If you don't count the six games Kobe played in 2013-14 (and you shouldn't), this is simultaneously his worst year for both offensive (100) and defensive rating (115), as well as rate of win shares per 48 minutes (.020, with his rookie season of 0.079 being nearly four times better). Speaking of win shares, Kobe, are you sure your teammates "ain't doing (expletive deleted)" for you?

PlayerWin Shares
1Jordan Hill1.6
2Ed Davis1.4
3Wesley Johnson0.5
4Jeremy Lin0.5
5Carlos Boozer0.5
6Wayne Ellington0.5
7Kobe Bryant0.3
8Nick Young0.3

It seems that Jordan Hill, Ed Davis, Wesley Johnson, Jeremy Lin, Carlos Boozer, and Wayne Ellington are the ones that could use more from you, Mr. Mamba. Heck, even Nick "Swaggy P" Young - who has played 10 fewer games and at a rate of 10 fewer minutes per contest - probably needs you to put up more win shares than he has at the very least.

What's more, Kobe is currently taking up about 33.4% of the Lakers' active payroll, yet has contributed only 5.0% of his team's six wins. That calculation is obviously not perfect, nor is it to be taken as gospel, but you don't need an algorithm to tell you that that's bad.
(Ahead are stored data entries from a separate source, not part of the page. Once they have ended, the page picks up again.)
Computed values

MoSSe (P-6m2), As substituting for S, 1 in 8 by GFN1-xTB (tight binding) -> computed widest band gap in the vicinity of the Fermi level 0.655 eV, computed highest occupied to lowest unoccupied eigenvalue gap 0.000 eV [expt.: MoSSe (Janus 1H monolayer, P3m1): optical gap = 1.75 eV (monolayer, 77 K, photoluminescence)]
4H-SiC (P63mc) by HSE06@PBE -> computed widest band gap in the vicinity of the Fermi level 3.186 eV, computed highest occupied to lowest unoccupied eigenvalue gap 3.186 eV [expt.: band gap = 3.28 eV (4H, p-type)]
Al2TeSe, neutral missing Se atom (VSe) in a sheet, calculated in a cell of 36 atoms by HSE06@PBE -> computed widest band gap in the vicinity of the Fermi level 1.551 eV, computed highest occupied to lowest unoccupied eigenvalue gap 1.551 eV
W2Mo2S5Se3, I incorporated on the Se sublattice (ISe) (site 2 of 3) in a sheet, I doping level: 16.7% by LAK -> computed widest band gap in the vicinity of the Fermi level 0.746 eV, computed highest occupied to lowest unoccupied eigenvalue gap 0.701 eV
YNbO4 (yttrium niobium oxide) (No. 4), neutral missing Nb atom (VNb), calculated in a cell of 24 atoms by HSE06@PBE -> computed widest band gap in the vicinity of the Fermi level 3.045 eV, computed highest occupied to lowest unoccupied eigenvalue gap 3.045 eV, net spin magnetisation per cell 1 μB, maximum site-projected spin moment 0.370 μB [expt.: undoped YNbO4 (C2/c): band gap = 4.1 eV (powder, absorption edge and luminescence excitation)]
Li4Nb3Mn3Te2O16 (No. 8), neutral missing Li atom (VLi) (site 2 of 4), calculated in a cell of 28 atoms by PBE0 (remark: not the ground state) -> computed widest band gap in the vicinity of the Fermi level 2.769 eV, computed highest occupied to lowest unoccupied eigenvalue gap 2.769 eV, net spin magnetisation per cell 15 μB, maximum site-projected spin moment 4.193 μB
Al6P2AsSb3 (Pmm2) by DFT-LDA -> computed widest band gap in the vicinity of the Fermi level 0.855 eV, computed highest occupied to lowest unoccupied eigenvalue gap 0.855 eV
Pb4S3Se (No. 166) by MS2 -> computed widest band gap in the vicinity of the Fermi level 0.346 eV, computed highest occupied to lowest unoccupied eigenvalue gap 0.346 eV
Cd6ZnS7 (cadmium zinc sulfide) (No. 146) by PBEsol0 -> computed widest band gap in the vicinity of the Fermi level 3.035 eV, computed highest occupied to lowest unoccupied eigenvalue gap 3.035 eV
CuPt-type InGaAs2, neutral missing As atom (VAs) (next to 1 Ga and 3 In), calculated in a cell of 28 atoms by DFT (PBE) -> computed widest band gap in the vicinity of the Fermi level 0.283 eV, computed highest occupied to lowest unoccupied eigenvalue gap 0.000 eV [expt.: Ga0.5In0.5As (alloy): band gap = 0.8 eV (polycrystal, 100 K, direct, n = 5e16 to 2.5e18 cm-3, photoconductivity)]
ZrSiC2 (P3m1) by mBJ -> computed widest band gap in the vicinity of the Fermi level 1.571 eV, computed highest occupied to lowest unoccupied eigenvalue gap 1.571 eV
Mo2S3Se, P incorporated on the S sublattice (PS) (site 2 of 3) in a sheet, P doping level: 8.33% by HSE06 hybrid DFT -> computed widest band gap in the vicinity of the Fermi level 1.258 eV, computed highest occupied to lowest unoccupied eigenvalue gap 0.538 eV, net spin magnetisation per cell 1 μB, maximum site-projected spin moment 0.190 μB
SnSiO4 (I-4), F substituting for O, 5% F by DFT (PBE) -> computed widest band gap in the vicinity of the Fermi level 1.302 eV, computed highest occupied to lowest unoccupied eigenvalue gap 0.975 eV
ScGaO3 (scandium gallium oxide) (No. 161), Sn incorporated on the Sc sublattice (SnSc), Sn doping level: 12.5% by DFT (PBEsol) -> computed widest band gap in the vicinity of the Fermi level 3.020 eV, computed highest occupied to lowest unoccupied eigenvalue gap 0.000 eV
SrCu2O2 (strontium copper oxide) (No. 141) by HSE06 hybrid DFT -> computed widest band gap in the vicinity of the Fermi level 3.282 eV, computed highest occupied to lowest unoccupied eigenvalue gap 3.282 eV [expt.: band gap = 3.3 eV (298 K)]
YGe2SbTe5 (No. 156) by DFT-LDA -> computed widest band gap in the vicinity of the Fermi level 0.492 eV, computed highest occupied to lowest unoccupied eigenvalue gap 0.492 eV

[PET-MAD-S 1.6 (machine-learned potential)] Pb2GeSn (Pmm2, No. 25): Hill-averaged shear modulus GH = 16.80 GPa, Hill Young's modulus EH = 44.30 GPa, VRH Poisson's ratio = 0.318, polycrystalline P-wave velocity = 2.967 km s⁻¹, transverse elastic wave velocity in the polycrystal = 1.533 km s⁻¹, θD from elastic constants = 155.9 K
[HSE06@PBE] MgCdTe2 (Cm, No. 8): calculated electronic band gap = 2.1 eV
[PBE+D3(BJ)] CdI2-type stannic selenide (remark: without LO-TO splitting): highest-frequency Γ mode without LO–TO splitting = 240 cm-1
[DFT-PBE] Sr2AlSbO6 (Fm-3m, No. 225), under 10 GPa pressure: electron effective mass = 0.32 m_0
[BLYP] VReS4, two-dimensional crystal, biaxial strain ε∥ = -1%: ionization energy = 5.4 eV
[DFT-HSE06] La3ScO6 (Pm, No. 6), at the lattice parameters of La3YO6: calculated Eg^dir = 5.175 eV
[PET-MAD-S 1.6 (machine-learned potential)] lead metastannate (Amm2, No. 38), +2.25% (010) biaxial strain: E_strained − E_unstrained = 10.72 meV/atom, mean biaxial stress (tension positive) = 5.277 GPa
[DFT-PBEsol] HfSn3O8 (Cmmm, No. 65), -1% (001) biaxial strain: calculated electronic band gap = 1.7 eV
[DFT-PBE] Sc3TaO7 (C2221, No. 20), (001) biaxial strain, ε∥ = +2%, ε⊥ = 0: electron effective mass = 1.40 m_0
[DFT (LDA)] rock-salt silver monochloride, +2% (001) biaxial strain: mean atomic volume = 20 Å3/atom; vs experiment: unstrained AgCl (Fm-3m): volume 21.33 Å³/atom (diffraction)
[MACE-MPA-0 (machine-learned potential)] cubic gallium mononitride: empirical Vickers hardness estimate = 14.78 GPa, polycrystalline P-wave velocity = 6.902 km s⁻¹, transverse elastic wave velocity in the polycrystal = 4.055 km s⁻¹, θD from elastic constants = 589.8 K; vs experiment: Knoop hardness 1830 kgf/mm² (zincblende); GaN (P63mc): longitudinal speed of sound 7.8 km/s (from the single-crystal elastic constants), transverse speed of sound 4.444 km/s (single crystal, average of measured single-crystal elastic constants); GaN (wurtzite, P63mc): Debye temperature 636 K (0 K, from elastic constants, derived from measured elastic constants)
[DFT-HSE06] MgZnAsCl, two-dimensional crystal, biaxial strain ε∥ = +1%: calculated Eg^dir = 1.996 eV
[DFT-PBE] ScTiO3 (R-3c, No. 167): calculated electronic band gap = 0.0 eV
[DFT-PBEsol] cubic double perovskite strontium chromium rhenium oxide, -3.6% (111) biaxial strain (remark: doubtful): lattice parameter a = 7.671 Å, mass density = 7.520 g cm⁻³, average nearest-neighbor distance ⟨dNN⟩ = 2.052 Å, min. Sr–1NN distance = 2.647 Å, d_max from Sr to its first coordination shell = 2.798 Å, out-of-plane strain normal to (111) = 3.375 %; vs experiment: unstrained Sr2CrReO6 (Fm-3m): a = 7.815 Å (powder, X-ray diffraction)
[DFT-PBEsol] HfZrTi2Si4 (Pm, No. 6), +3% (010) biaxial strain: lattice parameter a = 5.274 Å, lattice parameter b = 3.610 Å, unit-cell edge length c = 6.868 Å, mass density = 6.067 g cm⁻³, average nearest-neighbor distance ⟨dNN⟩ = 2.534 Å, min. Zr–1NN distance = 2.714 Å
[MS2] 2H-SiGe, +3.6% (0001) biaxial strain: mean atomic volume = 23 Å3/atom
[PET-OMAD-S (machine-learned potential)] Al3As2Sb (P3m1): lowest zone-centre optic mode frequency (negative when imaginary) = 53.35 cm-1
[optB88-vdW] Pb2Cd3ZnSe6 (P4/mmm, No. 123): DOS within ~0.4 eV of EF = 0.204 states/eV per atom
[DFT-r2SCAN] SbBN2 (Amm2, No. 38) (remark: doubtful: it includes the strain energy of another functional's geometry): ΔHf = 0.3 eV per atom
[DFT-PBEsol] NaInI2O6 (Pc, No. 7), at the lattice parameters of NaLiI2O6: average nearest-neighbor distance ⟨dNN⟩ = 1.977 Å, mean distance between the indium site and the 4 closest atoms = 2.119 Å
[DFT-PBEsol] alpha-germanium(II) telluride: calculated Eg^dir = 0.458 eV
[DFT-PBE] γ′-Fe4C, +1.5% uniaxial deformation along [111]: DOS within ~0.2 eV of EF = 1.052 states/eV per atom, spin polarization P close to the Fermi level = -69.02 %, maximum atom-resolved spin moment = 3.029 Bohr magnetons, E_strained − E_unstrained = 0.531 meV/atom, applied uniaxial stress (σ > 0 for tension) = 1.381 GPa
[revTPSS] Li2TaVO6 (R-3) (remark: doubtful): directional harmonic mean hole mass ⟨1/mh*⟩⁻¹ = 1.789 m_0
[PET-OMAD-S (machine-learned potential)] CdGePAs (R3m, No. 160), -2% uniaxial deformation along [0001]: E_strained − E_unstrained = 2.387 meV/atom, applied uniaxial stress (σ > 0 for tension) = -1.563 GPa
[DFT (LDA)] ScNbSe4 (P-6m2, No. 187), -2.4% (0001) biaxial strain: calculated electronic band gap = 0.0 eV
[PET-OMAD-S+D3(BJ) (machine-learned potential)] 2H-stannic sulfide (P-3m1, No. 164), -3.6% uniaxial deformation along [1-100]: E_strained − E_unstrained = 9.512 meV/atom, applied uniaxial stress (σ > 0 for tension) = -4.177 GPa
[DFT-HSE06] HfSe2, sheet: calculated Eg^dir = 2.242 eV
[MACE-MPA-0 (machine-learned potential)] RuIrO4 (P21/c, No. 14), (001) biaxial strain, ε∥ = -4.5%, ε⊥ = 0: E_strained − E_unstrained = 88.21 meV/atom, mean biaxial stress (tension positive) = -34.43 GPa
[r2SCAN+D3(BJ)] VGe2Sb (P3m1), at 2 GPa: lattice parameter a = 3.869 Å, unit-cell edge length c = 20.13 Å, mass density = 6.069 g cm⁻³, average nearest-neighbor distance ⟨dNN⟩ = 2.552 Å, min. Ge–1NN distance = 2.418 Å, d_max from Ge to its first coordination shell = 2.751 Å
[DFT-PBEsol] Al2NP (R3m, No. 160): mean atomic volume = 15 Å3/atom
[GFN1-xTB (tight binding)] Ti4CN3 (R-3m, No. 166), +3% (0001) biaxial strain: mean atomic volume = 10 Å3/atom
[DFT-r2SCAN] LaAuAl3 (I4mm, No. 107) (remark: without LO-TO splitting): highest-frequency Γ mode without LO–TO splitting = 343 cm-1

But hey, what the heck, algorithms are kind of what we do. Our in-house metric, nERD, has Kobe at a career-worst -10.3. That's the fourth-worst mark in the entire NBA, better than only Andrew Wiggins (-13.4), Lance Stephenson (-11.3), and Josh Smith (-10.9). That's seriously it. A player's nERD is a number that estimates how many wins above or below .500 a league-average team would be with the player in question as one of its starters. In other words, Kobe is taking away wins from the Lakers at a rate far worse than those teammates he is calling out.

We project the Lakers to finish the season 30-52, and Kobe, according to his nERD, is the biggest reason why that number isn't higher.

Kobe fans, we get it. The guy is one of the greatest of all time. What he's doing at his age is fantastic. Heck, if he wants to play for a few more years and do nothing else but gun for the scoring record, we don't blame him. He's earned that much. He's even earned that ridiculously high pay check, considering he's still the reason the Lakers fill seats and sell merch. Go ahead and do you, Vino.

But please: when you have a guy who takes up a third of your team's money at age 36 and plays in a way that is costing your team games (regardless of his teammates, that's a lot of missed shots), he waives the right to talk smack about the rag-tag group of misfits Kupchak was able to string together with what scratch he had left.

At the very least, if he's going to act like this, Kobe and his minions have to start recognizing that his (expletive deleted) is just as soft and stinks just as badly as his teammates'.